When most people think "Pennsylvania Dutch," wine is probably the last thing to come to mind.  After all, the region around Lancaster, Pennsylvania is best known for buggies and wooden handicrafts.  Though drinking in moderation is permitted in the Amish religion, wine isn't always the first thing many "English" think of when thinking of a visit to the region. Despite this, there are plenty of opportunities to find great wines in the area.  Therefore, when you've stuffed yourself to the gills at Good N Plenty, finished up with the antique stores and outlets, gotten your chocolate fix at Hershey, and been scared out of your wits on the Strasburg Ghost Tour, might I suggest...


Julia Filz

Waltz Vineyards in Manheim offers tastings for $6 for five wines.  Opening in 1997, the new winery building opened in 2008, and it is simply gorgeous.  When we went, they were in the process of bottling a number of new vintages that will be available come the April/May time frame, and I'm eager to make another trip up to try those.  The wines we tried  were lovely, with my favorites being  the Fusion (a semi-dry combination of Semillon, Sauvignon Blanc, and Chardonnay) the Sauvignon Blanc itself, and the Baron Steigel Red (a bold, fruit-forward red that combines black currant, plum, and  -- to quote the tasting notes -- "interesting earthiness").  Baron Steigel goes great with dark chocolate, too, so make sure you've stocked up!

Our second stop was the Mount Hope Estate and Winery on the grounds of the Pennsylvania Renaissance Faire.  The fair was actually started as an outdoor festival showcasing the wines themselves, and then sort of evolved into the yearly weekend extravaganza between August and October.  Tastings are complimentary, and there are two tasting rooms from which to choose.  We went to the one on the Faire grounds (the other one is in in Intercourse), and the thing that's most important is to NOT trust your GPS.  If you do, you will end up on the property of some very angry individuals who threaten arrest with a couple of homemade signs.  The directions on the website are a much better bet until the winery finally gets the US Geologic Service to listen to their multiple requests to change the directions. The wines are plentiful, and while the need to function outweighed the desire to try them all, there were a couple of standouts.  I especially liked the Maiden's Blush (more like a Zin) and the Sweet Romance (officially a Dangerous Deck Wine), which are both on the sweet side, would both be welcome additions to my book club.  Likewise, Holiday, after warming, would be a great way to spend a lazy afternoon waiting for the snow to melt.  Spiced and delicious, it doesn't need mulling spices, but would go great with brownies or those left-over Christmas cookies you've been trying to resist for the last few days (note to self, the diet is doomed, accept and move on)! 


Julia Filz

Our last stop was the Moon Dancer Winery in Wrightsville.
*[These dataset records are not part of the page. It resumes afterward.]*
Simulation summary

compound	space group	system	method	result
Rb₂AsOF₅	I4mm, #107	-	DFT (r2SCAN)	average volume per atom 17.4 Å3/atom
CoSnCl5F	P1	at 1 GPa	DFT (r2SCAN)	lowest zone-centre optic mode frequency (negative when imaginary) 88.65 1/cm
LiKSO4	I-4	-	DFT (PBEsol)	ΔE_f -1.96 eV per atom
Li₃H₃P₂	Pm, #6	-	DD-r²SCANH	calculated band gap E_g 3.51 eV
DFT results

orthorhombic HfZrNb2N4 (Pmm2) ((001) in-plane biaxial strain of +2%) was studied in optB88-vdW, where its near-Fermi-level density of states (DOS, window half-width ≈ 0.2 eV) equals 0.436 states/eV per atom.

Al2NP (P-4m2) (on the lattice of Ga2NP) was studied in DFT (r2SCAN) (remark: doubtful), where its near-Fermi-level density of states (DOS, window half-width ≈ 0.2 eV) equals 0.035 states/eV per atom.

The tasting room looks like a French Chateau and the winter access directions easy to follow.  Again, the tastings are complimentary, but they do ask that you limit your samples to five.  With lots of different options, it make picking somewhat difficult, but the ones we tried were incredible.  I particularly enjoyed the New Moon Red (a Beaujolais Nouveau) and the Moon River White, a pineapply, peachy white.  They've also got a full event calendar with local bands booked on the weekends, and two festivals, Reggae and Bluegrass, coming up later in the summer. 

All three wineries are so vastly different, that it would be a shame not to make the trip up for all three.  Just watch out for the buggies, please!!